[TEXT BLOCK — start]

The Directors of Logistics Development Group plc (the "Company") present their interim report and the unaudited financial statements for the period ended 31 May 2023 ("Interim Financial Statements"). The Company is a public company limited by shares and incorporated and domiciled in the UK. Its registered address is 3 More London Riverside, 4th Floor, London, SE1 2AQ.

 

The Interim Financial Statements have not been audited and were approved by the Board of Directors on 31 August 2023. The information for the period ended 31 May 2023 does not constitute statutory accounts within the meaning of section 434 of the Companies Act 2006. The Interim Financial Statements should be read in conjunction with the annual financial statements for the year ended 30 November 2022, which were prepared in accordance with International Financial Reporting Standards ("IFRS") in conformity with the requirements of the Companies Act 2006. Those accounts have been reported on by the Company's auditors and delivered to the Registrar of Companies. The report of the auditors was (i) unqualified and (ii) did not contain a statement under section 498(2) or (3) of the Companies Act 2006.

 

The Interim Financial Statements are prepared in accordance with IFRS and those parts of the Companies Act 2006 applicable to companies reporting under IFRS.

 

Basis of preparation

 

The Interim Financial Statements for the period ended 31 May 2023 have been prepared in accordance with accounting standard IAS 34 Interim Financial Reporting.


The Interim Financial Statements do not include all the notes of the type normally included in an annual financial report. Accordingly, this report is to be read in conjunction with the annual report for the year ended 30 November 2022 and any public announcements made by the Company during the interim reporting period.

 

The Interim Financial Statements are presented in pounds sterling, rounded to the nearest thousand, unless otherwise stated. They have been prepared under the historical cost convention, except for financial assets recognised at fair value through profit or loss, which have been measured at fair value.

 

At the reporting date of 31 May 2023, the Company has no consolidating subsidiaries and, as such, no consolidated financial statements have been presented. The Interim Financial Statements therefore present company only information for the current and comparative periods.

 

Going concern

 

The Directors expect that the Company has sufficient resources to continue in operation for the foreseeable future, a period of at least 12 months from the date of this report. Consequently, the Directors of the Company continue to adopt the going concern basis of accounting in preparing the annual financial statements.

 

Accounting policies

 

The accounting policies adopted in the preparation of the Interim Financial Statements are consistent with those applied in the preparation of the Company's financial statements for the year ended 30 November 2022.

 

(a) Fair value measurement - the Company's investments utilises market observable inputs and data as far as possible. Inputs used in determining fair value measurements are categorised into different levels based on how observable the inputs used in the valuation technique utilised are (the 'fair value hierarchy'):

 

- Level 1: Quoted prices in active markets for identical items (unadjusted);

- Level 2: Observable direct or indirect inputs other than Level 1 inputs;

- Level 3: Unobservable inputs (i.e. not derived from market data and may including using multiples of trading results or information from recent transactions).

[TEXT BLOCK — finish]

ASSIGNMENT:
Using the interim report text of Logistics Development Group plc, answer these questions in brief.
1. On what date did the Board of Directors approve the Interim Financial Statements?
2. In what currency are the Interim Financial Statements presented, and to what are the figures rounded unless otherwise stated?
3. Which level of the fair value hierarchy covers quoted prices in active markets for identical items (unadjusted)?

[PROVIDED MATERIAL — start]

DFT results

MS2 predicts that TaCu2Al (P4/mmm) (on the lattice of TaCo2Al) has a mean Fermi velocity ⟨v_F⟩ of 5.964 10⁵ m/s.

r2SCAN-L gives SrMgIrGa (R3m) (remark: doubtful) a mean Fermi velocity ⟨v_F⟩ of 4.388 10⁵ m/s.

DFT-PBEsol predicts that W2RuNi (Pmm2) has a mean Fermi velocity ⟨v_F⟩ of 3.571 10⁵ m/s, a shear modulus (VRH average) of 113.9 GPa, a VRH Young's modulus of 303.9 GPa, a ν (Hill average) of 0.334, a polycrystalline P-wave velocity of 5.372 km/s and a polycrystalline transverse sound velocity of 2.679 km/s.

DFT-r2SCAN gives tetragonal HfCu2Zn (P4/mmm, No. 123) (on the lattice of HfIr2Zn) (remark: doubtful) a mean Fermi velocity ⟨v_F⟩ of 4.048 10⁵ m/s.

TM gives rhombohedral SrNi2Cd (R-3m, No. 166) (remark: doubtful) a mean Fermi velocity ⟨v_F⟩ of 4.674 10⁵ m/s.

HSE12s gives tetragonal SrCa2Ga (P4/mmm, No. 123) (remark: doubtful) a mean Fermi velocity ⟨v_F⟩ of 4.525 10⁵ m/s.

MS0 gives Zr3Te (Pm-3m) (remark: doubtful) a mean Fermi velocity ⟨v_F⟩ of 3.674 10⁵ m/s.

DFT-PBEsol predicts that MgZr3 (I4/mmm) (-0.75% biaxial strain in the (001) plane) has a mean Fermi velocity ⟨v_F⟩ of 2.762 10⁵ m/s, an energy relative to the unstrained structure of 1.247 meV per atom and a mean in-plane normal stress in the tension-positive convention of -1.183 GPa.

DFT-PBEsol gives NiAs-type titanium monosulfide a mean Fermi velocity ⟨v_F⟩ of 2.758 10⁵ m/s.

DFT-HSE06 predicts that tetragonal PtNiCu2 (P4/mmm, No. 123) (remark: doubtful) has a mean Fermi velocity ⟨v_F⟩ of 5.473 10⁵ m/s.

DFT-r2SCAN gives tetragonal ZrNb2Al (P4/mmm, No. 123) (remark: doubtful) a mean Fermi velocity ⟨v_F⟩ of 3.546 10⁵ m/s.

DFT (LDA) predicts that cubic RhIn2 (Fm-3m, No. 225) has a mean Fermi velocity ⟨v_F⟩ of 8.419 10⁵ m/s.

crystal  symmetry  case  theory  remark  zero-field splitting D (spin-spin part only) [MHz]  size of the zero-field splitting E (spin-spin part only) [MHz]
3C-SiC  -  V_Si–O_C, 3C polytype, q = +1, S = 3/2, near-C3v symmetry  HSE06 hybrid DFT  such values missed their lab check; a state with opposed spins is lower; not HSE06's ground state; not corrected for spin contamination  1432  0.00
cubic Y₂O₃  Ia3̄  N_O defect, charge state +3, total spin 1, approximate point group C1  HSE06 hybrid DFT  such values missed their lab check; this charge is never the stable one; not corrected for spin contamination  36805  244
alpha-quartz SiO2  P3221  P on O's site, charge +1, spin 1, about C1 symmetry  PBEsol on HSE06 geometries  such values missed their lab check; the ground state is unsure; not corrected for spin contamination; values under 150 MHz may be the supercell's  8574  146
Si  -  V_Si–B_Si, defect charge -1, total spin 1, approximate point group C3v  r2SCAN on HSE06 geometries  such values missed their lab check; not corrected for spin contamination  679  0.00
zinc-blende GaP  F-43m  vacancy of Ga, charge -1, spin 1, about C3v symmetry  HSE06 hybrid DFT  such values missed their lab check; not corrected for spin contamination  840  0.00
HfSiO4  I41/amd  N on O's site, charge +3, spin 1, about C1 symmetry  HSE06 hybrid DFT  such values missed their lab check; this charge is never the stable one; a lower, rearranged state exists; not corrected for spin contamination  45554  504
cubic diamond (C)  -  Mg_C defect, defect charge 0, total spin 1, approximate point group C3v  PBEsol on HSE06 geometries  such values missed their lab check; not a gapped ground state in this method; not corrected for spin contamination  1003  0.00
bixbyite In₂O₃  -  N_O defect, charge state +3, total spin 1, approximate point group C1  r2SCAN on HSE06 geometries  such values missed their lab check; not corrected for spin contamination  35196  270
MgO  -  C_O defect, charge: +1 e, spin state: S = 3/2, approximate point group: m-3m (Oh)  PBEsol on HSE06 geometries  such values missed their lab check; not corrected for spin contamination; values under 150 MHz may be the supercell's  -1  0.00
AlN  -  N_Al defect, q = -2, S = 1, approx. Cs point group  PBEsol on HSE06 geometries  such values missed their lab check; not corrected for spin contamination; values under 150 MHz may be the supercell's  28108  9
ZnO  -  V_Zn–N_O, charge state +1, total spin 1, approximate point group C1  HSE06 hybrid DFT  such values missed their lab check; not corrected for spin contamination  35102  213
monoclinic Ga₂O₃  -  Nᵢ defect, q = +1, S = 1, approx. Cs point group  PBEsol on HSE06 geometries  such values missed their lab check; not corrected for spin contamination; values under 150 MHz may be the supercell's  25353  54
sapphire (Al₂O₃)  -  Nᵢ defect, charge state +1, total spin 1, approximate point group C1  r2SCAN on HSE06 geometries  such values missed their lab check; a lower, rearranged state exists; the ground state is unsure; not corrected for spin contamination  33527  189
beta-Si₃N₄  -  Cᵢ defect, q = 0, S = 1, approx. Cs point group  r2SCAN on HSE06 geometries  such values missed their lab check; not corrected for spin contamination; values under 150 MHz may be the supercell's  42732  140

[PROVIDED MATERIAL — finish]

SOLUTION FOR THIS PROBLEM:
1. 31 August 2023.
2. Pounds sterling, rounded to the nearest thousand.
3. Level 1.